* [WHAT YOU ARE ASKED TO DO] List, in order, the column names given in parentheses right after "INSERT INTO [dbo].[Address_NC]" in the text on crafting SQL insert statements in Excel. Omit the square brackets.

* [SELECTED EXCERPT]
· · · · ·
NOTE: before loading a flat file into Excel please make sure the formatting in the sheet is set to text. Otherwise you may end up with some truncated or otherwise changed data.
Highlight all data –> right click format –> text
Here is the data loaded into a CSV file.
Now we are going to craft a SQL insert statement using the Excel concatenation function. Open MS Excel and choose a blank workbook. Here is one way to import the CSV file we just created:
Choose your file and click Import. Excel O365 will automatically format it as a table. It does not matter if you just pasted the text of the CSV file into the spreadsheet.
Highlight the column after the last as General. This is important as the statement will not work right as text – it will literally just be the text you have in the cell instead of the results of a formula.
Here is the command to type into Excel:
1 |
=CONCATENATE("INSERT INTO [dbo].[Address_NC] ([AddressLine1],[AddressLine2],[City],[StateProvinceID],[PostalCode],[rowguid],[ModifiedDate]) VALUES ('",[@Column2],"','",[@Column3],"','",[@Column4],"',",[@Column5],",'",[@Column6],"', NEWID(), getdate())") |
NOTE: for this demo I am skipping the SpatialLocation column because the strange data type takes away from the example. Since it is a nullable column I can safely do this.
This is just a simple demo to understand the technique. You could mock up dummy data or load other data sets into SQL Server this way. Let’s run these newly crafted INSERT statements.
· · · · ·
* [SOURCE MATERIAL]
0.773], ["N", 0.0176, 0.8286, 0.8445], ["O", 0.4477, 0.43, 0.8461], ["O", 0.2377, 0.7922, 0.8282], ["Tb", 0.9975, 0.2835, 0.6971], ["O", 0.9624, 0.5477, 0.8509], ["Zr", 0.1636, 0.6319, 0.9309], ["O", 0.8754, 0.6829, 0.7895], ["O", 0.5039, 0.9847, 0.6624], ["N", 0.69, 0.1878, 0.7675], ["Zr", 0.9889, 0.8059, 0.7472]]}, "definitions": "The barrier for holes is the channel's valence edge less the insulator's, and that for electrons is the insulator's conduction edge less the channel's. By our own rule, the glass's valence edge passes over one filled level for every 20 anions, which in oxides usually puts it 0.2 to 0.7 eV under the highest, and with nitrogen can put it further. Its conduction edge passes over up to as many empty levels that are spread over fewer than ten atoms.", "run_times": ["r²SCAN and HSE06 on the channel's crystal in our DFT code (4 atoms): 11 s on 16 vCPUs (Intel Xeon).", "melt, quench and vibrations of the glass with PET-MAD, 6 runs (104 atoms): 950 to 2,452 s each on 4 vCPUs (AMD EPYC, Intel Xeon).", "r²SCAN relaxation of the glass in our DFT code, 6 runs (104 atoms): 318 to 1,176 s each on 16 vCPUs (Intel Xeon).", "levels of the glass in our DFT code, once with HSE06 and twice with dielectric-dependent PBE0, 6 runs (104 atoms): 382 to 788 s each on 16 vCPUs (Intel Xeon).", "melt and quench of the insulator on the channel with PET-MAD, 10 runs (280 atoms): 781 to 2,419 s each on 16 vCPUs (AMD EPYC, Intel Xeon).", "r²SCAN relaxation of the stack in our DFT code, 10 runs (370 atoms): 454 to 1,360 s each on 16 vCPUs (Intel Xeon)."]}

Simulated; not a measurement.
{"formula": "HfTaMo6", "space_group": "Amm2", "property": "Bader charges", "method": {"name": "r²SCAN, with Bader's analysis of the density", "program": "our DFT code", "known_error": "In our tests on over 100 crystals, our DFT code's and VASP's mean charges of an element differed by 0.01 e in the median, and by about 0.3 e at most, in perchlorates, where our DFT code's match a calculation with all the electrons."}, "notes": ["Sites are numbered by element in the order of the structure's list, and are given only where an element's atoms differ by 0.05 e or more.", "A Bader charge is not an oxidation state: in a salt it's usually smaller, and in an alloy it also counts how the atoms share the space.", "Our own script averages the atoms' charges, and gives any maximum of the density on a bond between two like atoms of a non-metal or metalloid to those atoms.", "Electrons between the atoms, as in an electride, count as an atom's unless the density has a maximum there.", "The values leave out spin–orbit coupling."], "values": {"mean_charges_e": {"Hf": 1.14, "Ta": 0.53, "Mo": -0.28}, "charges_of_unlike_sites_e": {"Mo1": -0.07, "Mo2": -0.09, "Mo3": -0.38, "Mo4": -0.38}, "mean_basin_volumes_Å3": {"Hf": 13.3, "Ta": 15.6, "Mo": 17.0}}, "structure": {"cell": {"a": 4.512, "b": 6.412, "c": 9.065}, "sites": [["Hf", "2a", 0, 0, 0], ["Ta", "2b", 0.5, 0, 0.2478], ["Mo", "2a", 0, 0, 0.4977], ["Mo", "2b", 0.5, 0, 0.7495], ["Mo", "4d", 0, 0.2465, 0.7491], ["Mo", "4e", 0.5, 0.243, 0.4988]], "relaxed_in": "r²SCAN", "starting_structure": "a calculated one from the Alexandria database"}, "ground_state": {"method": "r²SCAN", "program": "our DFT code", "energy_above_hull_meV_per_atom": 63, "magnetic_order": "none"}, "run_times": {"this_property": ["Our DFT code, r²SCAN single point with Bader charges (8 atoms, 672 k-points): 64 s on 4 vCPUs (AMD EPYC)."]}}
· · · · ·
* [SOLUTION BELOW]
- AddressLine1
- AddressLine2
- City
- StateProvinceID
- PostalCode
- rowguid
- ModifiedDate